6
votes

Is it possible to use the 8-bit registers (al, ah, bl, bh, r8b) in indexed addressing modes in x86-64? For example:

mov ecx, [rsi + bl]
mov edx, [rdx + dh * 2]

In particular, this would let you use the bottom 8-bits of a register as a 0-255 offset, which could be useful for some kernels.

I poured over the Intel manuals and they aren't explicit on the matter, but all the examples they give only have 32-bit or 64-bit base and index registers. In 32-bit code I only saw 16 or 32-bit registers. Looking at the details of mod-r/m and SIB byte encoding also seems to point towards "no" but that's complex enough with enough corner cases that I'm not sure I got it right.
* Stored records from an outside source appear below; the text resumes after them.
Simulation summary

SbTe (space group P-3m1, #164), substitutional Co impurity at the Sb site (CoSb) (site 1 of 3), site fraction 1/18 / HSE / theoretical HOMO-LUMO energy gap ΔE_HL: 0.000 eV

Compound; Space group; Case; Method; Remark; Result
Rh3In; I4/mmm; on the lattice of Pd3In; r2SCAN; -; theoretical E_g 0.00 eV
K4SnPbSe2Te2; Pm; -; rev-vdW-DF2; doubtful: it includes the strain energy of another functional's geometry; energy of mixing ΔE_mix (reference states: K2PbSeTe and K2SnSeTe, both in space group P21/m) -0.169 meV per atom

Calculated properties

tetragonal TaRh₅Ga₄ [P4/mmm, #123] | DFT-r2SCAN | unscreened Drude plasma energy 4.56 eV | smallest principal value of unscreened ħω_p 4.05 eV | energy of the lowest plasmon mode 20.46 eV | solar absorptance α_s (opaque) 45 % | light transmittance τ_v of a 10 nm layer 25 % | hyperbolic window width 0.00 eV
tetragonal YScAgAu [P4mm, #99] | DFT-r2SCAN | unscreened Drude plasma energy 4.69 eV | smallest principal value of unscreened ħω_p 3.74 eV | energy of the lowest plasmon mode 11.42 eV | localized surface plasmon resonance quality factor −ε_1/ε_2 at 633 nm 0.55 | solar absorptance α_s (opaque) 40 % | light transmittance τ_v of a 10 nm layer 53 %
hexagonal SrRh₃Ga₂ [P6/mmm, #191] | DFT-r2SCAN | unscreened Drude plasma energy 5.30 eV | smallest principal value of unscreened ħω_p 3.54 eV | energy of the lowest plasmon mode 12.22 eV | localized surface plasmon resonance quality factor −ε_1/ε_2 at 633 nm 0.41 | solar absorptance α_s (opaque) 36 % | light transmittance τ_v of a 10 nm layer 33 %
hexagonal BaRh₃Zn₂ [P6/mmm, #191] | DFT-r2SCAN | unscreened Drude plasma energy 3.43 eV | smallest principal value of unscreened ħω_p 3.35 eV | energy of the lowest plasmon mode 10.97 eV | localized surface plasmon resonance quality factor −ε_1/ε_2 at 633 nm 0.59 | solar absorptance α_s (opaque) 37 % | light transmittance τ_v of a 10 nm layer 32 %
ZrNiZn2 [Cmcm] | DFT-r2SCAN | unscreened Drude plasma energy 3.99 eV | smallest principal value of unscreened ħω_p 3.80 eV | energy of the lowest plasmon mode 14.67 eV | localized surface plasmon resonance quality factor −ε_1/ε_2 at 633 nm 0.03 | solar absorptance α_s (opaque) 40 % | light transmittance τ_v of a 10 nm layer 20 %
LaRhSb2 [P4/nmm] | r2SCAN+rVV10 | unscreened Drude plasma energy 3.72 eV | smallest principal value of unscreened ħω_p 2.43 eV | energy of the lowest plasmon mode 14.87 eV | localized surface plasmon resonance quality factor −ε_1/ε_2 at 633 nm 0.17 | solar absorptance α_s (opaque) 42 % | light transmittance τ_v of a 10 nm layer 35 %
monoclinic Cu₅Ga [C2/m, #12] | DFT-r2SCAN | unscreened Drude plasma energy 8.63 eV | smallest principal value of unscreened ħω_p 8.44 eV | energy of the lowest plasmon mode 11.91 eV | localized surface plasmon resonance quality factor −ε_1/ε_2 at 633 nm 3.3 | solar absorptance α_s (opaque) 19 % | light transmittance τ_v of a 10 nm layer 49 %
tetragonal MoCoZn [I4mm, #107] | DFT-r2SCAN | unscreened Drude plasma energy 4.81 eV | smallest principal value of unscreened ħω_p 2.52 eV | energy of the lowest plasmon mode 16.90 eV | solar absorptance α_s (opaque) 41 % | light transmittance τ_v of a 10 nm layer 15 % | hyperbolic window width 0.00 eV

I'm mostly interested in the x86-64 behavior, but of course if it's possible in 32-bit mode only I'd like to know.

As an add-on question too small and related to deserve another post - can 16-bit registers be used for base or index? E.g., mov rax, [rbx + cx]. My investigation pointed towards basically the same answer as above: probably not.

1
It's not possible, both the registers have to be the same size as the address-size, so that also rules out [reg16 + disp32]. You need a movzx. The tables that show the encoding really do enumerate all possible encodings.Peter Cordes
Yeah the tables show stuff like rax/eax/ax/al though. So it kept my hopes up. You can count the bits and see that only three are available to select the register to guess that only one size is available, but you have to check for size changing bits across all the various bytes, and read the details of all the REX prefixes, etc. But yeah, I was already pretty sceptical.BeeOnRope
The addressing mode tables won't show al, because there are no 8-bit addressing modes. I understand the motivation for the question, though: when I was new to x86, I kept wondering if there were addressing modes I didn't know about. But it turns out there's only [base + idx*scale + disp8/disp32], or any subset of that omitting one or two of those three components. (Plus RIP-relative in 64-bit mode). That's why I wrote this answer, which might make a good Docs topic at this point.Peter Cordes
Right. I never did find a good table for the 64-bit addressing modes in the Intel docs though. There is table 2-3 in section 2.1.5 of Vol 2A of the current Intel dev manual, which covers the 32-bit case, but I never found a corresponding table for the 64-bit case. I was further thrown off early in my search by this page which clearly indicates a [disp + reg8 + reg32*scale] addressing mode, which is exactly what I want (in 32-bit mode). It seems like it was a typo though and they meant disp8 + reg32 ... instead.BeeOnRope
Well, there is the curious case of xlat (or xlatb). It does (implicitly) use the 8-bit register al as the index into a table implicitly pointed to by [r/e]bx. Unfortunately it's a horrible waste of encoding space and can only load into the al register.EOF

1 Answers

7
votes

No, you cannot use 8-bit or 16-bit registers in addressing calculations in 64-bit mode, nor can you use 8-bit registers in 32-bit mode. You can use 16-bit registers in 32-bit mode, and 32-bit registers in 64-bit mode, via use of the 0x67 address size prefix byte.

(But using a narrower register makes the whole address narrow, not a 16-bit index relative to a 32-bit array address. Any registers need to be the same width as the address, which you normally want to match the mode you're in, unless you have stuff in the low 16 or low 32 bits of address space.)

This table summarizes well the various options for operand and address sizes. The general pattern is that the default address size is the same as the current mode (i.e., 32-bits in 32-bit mode, 64-bits in 64-bit mode)1, and then if the 0x67 prefix is included, the address size is changed to half the usual size (i.e., 16-bits in 32-bit mode, 32-bits in 64-bit mode).

Here's an excerpt of the full table linked above showing 64-bit long-mode behavior only, for various values of the REX.W, 0x66 operand and 0x67 address size prefixes:

REX.W 0x66 prefix (operand) 0x67 prefix (address) Operand size (footnote 2) Address size
0 No No 32-bit 64-bit
0 No Yes 32-bit 32-bit
0 Yes No 16-bit 64-bit
0 Yes Yes 16-bit 32-bit
1 Ignored No 64-bit 64-bit
1 ignored Yes 64-bit 32-bit

1 That might seem obvious, but it's the opposite to the way operand sizes work in 64-bit mode: most default to 32-bits, even in 64-bit mode, and a REX prefix is needed to promote them to 64-bits.

2Some instructions default to 64-bit operand size without any REX prefix, notably push, pop, call and conditional jumps, and as Peter points out below, this leads to the odd situation where at least some of these instructions (push and pop included) can't be encoded to use 32-bit operands, but can use 16-bit operands (with the 0x66 prefix).